Oh yeah, there was also voodoo: along with 'exercises' to improve concentration, and something else to maximize chakras or some crap. All this daily before Physics class started, which in turn was in order to get into India's best technical universities. To learn engineering, you must ignore science I guess.

While I escaped the rat-race and was somehow able to craft my university experience to my liking, I'm also quite certain that this ultra-disciplinary cram school pressure-cooker of an environment carries into other areas too. For instance, I absolutely hate working in India with my India-based offshore colleagues mainly for the work-environment they've created there.

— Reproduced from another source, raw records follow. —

{"formula": "Y2Cu5Ga3", "sg": "No. 72", "xc": "DFT-r2SCAN", "interband part of Im ε(ω) at a photon energy of 3 eV": 6.7, "interband part of Im ε(ω) at a photon energy of 5 eV": 7.7}
{"formula": "YCu3Si2", "sg": "No. 12", "xc": "DFT-r2SCAN", "ρλ product along the least favorable axis [×10⁻¹⁶ Ω m²]": 26.2}
{"formula": "Y3Fe2Ir4", "sg": "P-1", "xc": "DFT-r2SCAN", "per-atom electron population of the occupied Y(4d) states": 2.2, "normalized first moment of the occupied Y 4d projected density of states about EF [eV]": -2.70, "per-atom electron population of the occupied Fe(3d) states": 6.6, "normalized first moment of the occupied Fe 3d projected density of states about EF [eV]": -3.10, "per-atom electron population of the occupied Ir(5d) states": 8.0, "normalized first moment of the occupied Ir 5d projected density of states about EF [eV]": -2.96}
{"formula": "Sr4Th3ZrN8", "sg": "No. 166", "xc": "r2SCAN shifted to the HSE06 gap", "calculated optical absorption onset relative to Eg [eV]": 0.06, "direct absorption onset at α = 10 μm⁻¹ [eV]": 2.23, "coefficient of direct absorption for 589 nm light [per μm]": 8.4, "ideal solar cell efficiency η (thickness L = 0.5 μm, direct absorption) [%]": 30.6}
{"compound": "biaxially strained (+1.5%) clean Si(001)-(2×1)", "system": "reaction SiH2Cl2(g) → SiH2Cl* + Cl* (dissociative adsorption; the two halves go to the two atoms of one dimer) at whichever two nearby dimer atoms give the lowest path (bare Si and bare Si), 2.44 nm² surface cell", "method": "r2SCAN+rVV10", "remark": "this method missed its lab check on barriers; a barrierless path may exist", "surface reaction barrier from the adsorbed reactant, E_act [eV]": 0.13, "TS energy vs. separated reactants [eV]": -0.29, "reverse barrier [eV]": 2.11, "Ea,overall (largest energy increase from any state to a later one) [eV]": 0.13}
{"compound": "otherwise Cl-terminated Si(001)-(2×1)", "system": "reaction H* + H* → H2(g) (recombinative desorption) at the two atoms of one dimer (Si-H and Ge-H), 2.36 nm² surface cell", "method": "ωB97M-V//r2SCAN+rVV10 with a CCSD(T) cluster correction", "remark": "r2SCAN+rVV10 missed its lab check on barriers; a higher saddle may lie on the way; other bonds change too; the surface rearranged as it relaxed", "reaction barrier [eV]": 2.51, "Ea,rev (from adsorbed products) [eV]": 0.66}
{"compound": "OH-terminated SiO₂(101) (α-cristobalite, single silanols, 4.9 OH nm⁻²)", "system": "etch step (*O)HfF3 + HF(g) → *OH + HfF4(g) (HF breaking the last Hf-O back bond; once the site has reacted with 2 HF; Hf in place of the reacting Si atom; the site also has a dative bond to *OH), 1.63 nm² surface cell", "method": "RPBE//r2SCAN+rVV10", "remark": "r2SCAN+rVV10 missed its lab check on barriers; the reference surface relaxed to a lower form", "E(TS) − E(adsorbed reactants) [eV]": 0.80, "ETS (relative to separated reactants) [eV]": 0.36, "Ea,rev (from adsorbed products) [eV]": 0.69, "max(E_later − E_earlier) over all pairs of states on the reaction pathway, desorption included [eV]": 0.80}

With DFT-r2SCAN, we obtain for Ta₂SiP (P4mm) (with the lattice vectors of W₂SiP) a resistivity ρ at 300 K of 20 μΩ·cm.
With DFT-r2SCAN, we obtain for Zr2Ni2Si (Immm) a resistivity ρ at 300 K of 49 μΩ·cm.
With DFT-r2SCAN, we obtain for Ca₂LaSc (P4mm) (remark: doubtful) a resistivity ρ at 300 K of 87 μΩ·cm.
With DFT-PBEsol, we obtain for RhNiAl₂ (Cm) a resistivity ρ at 300 K of 13 μΩ·cm.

Calculations on a 2D slab of W2MoS5Se (uniaxially strained by +0.5% along a shortest lattice vector) with GFN1-xTB (tight binding) yield an energy relative to the unstrained cell of 0.235 meV/atom and a uniaxial stress, positive in tension of 0.492 N/m.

It's a cynical way of looking at things, but most software "campuses" in India, minus Google and Microsoft perhaps, now resemble cram-school for adults out there, albeit with world-class infrastructure (coffee machines that serve masala tea, for one). Buses that pick people up early in the morning, a regimental set of regulations that are crafted to be completely disciplinary, colleagues stifling under the oppression trying to find ways to break rules... all quite uncomfortable reminders of what I left 12 years back. I've heard that some (Indian) software firms now even provide meditation classes for applicants to their jobs; apparently, HR decided they could be legally liable for the pressure the applicants find themselves in their three-day interviews / exams. It's ridiculous.
posted by the cydonian at 4:26 AM on August 19, 2011 [2 favorites]


bystander, kids hoping to ace the SATs would cause grar too.
posted by madcaptenor at 8:14 AM on August 19, 2011


"The number of test-takers has fallen; 9.3 million people sat for the 2011 gaokao, down from 10.5 million in 2008. That's due partly to the dearth of jobs for college graduates who did not attend top-tier universities. And more students are going abroad. "Urban students especially take the SAT instead," says Zhang. "People are finding more paths.""

While this is true, I think it might be important to mention that most of that drop is due to a drop in the number of 18 year olds in the country. It's not really that people are finding more paths; it's more about there being fewer people.

Also, the whole not-creative-test-taking-machine stereotype was wrong in the 80s when it was applied to Japanese students, and it is just as wrong now when applied to Chinese students.
posted by wobumingbai at 8:37 AM on August 19, 2011


Anecdata, but: I began my standardized test training at the age of seven, in a mainstream NYC public school in the 1980s. We practiced bubbling with #2 pencils, discussed strategies for choice-elimination and guessing, and because the teacher was a little hippie-ish, practiced meditative breathing techniques and chanting a positive mantra (something along the lines of "I am smart, I am capable, I am calm, and I can do this!").

Fast-forward to my liberal-artsy, magnet high school, and you better believe that students were spending hundreds of hours (and often, thousands of dollars) prepping for the SAT. They were usually the same kids who had spent hundreds of hours (and thousands of dollars) prepping for the test to get into that high school. An acquaintance of mine took the SAT for the first time, and got a 1600. He then took it again, to prove he could do it twice, just in case colleges thought it was some kind of fluke.

The whole "Fuck yeah, we're creative, they're robots!" thing has always seemed kind of specious. I bet some of the billion-and-a-third people in China are pretty creative. And I can tell you that some of the 300 million people here aren't. And then there are the folks in both countries who excel at testing and calculation, and are incredibly creative, and who should stop making the rest of us look bad. Jerks.
posted by evidenceofabsence at 10:36 AM on August 19, 2011 [1 favorite]


It looks like things have not changed much in elite urban high-schools in China in nearly 20 years. The eye-exercise is now at least accompanied by new music. I would have thought they are more relaxed about high-school romances now. Of course, there's always the talk and then there's the walk.

Sophie says. "My mom is annoying. She's always asking about my friends' grades. It's rude."
This amuses me. In 5 years it will be their salary (always measured as yuan per month), in 10 it would be how much they paid for their apartments.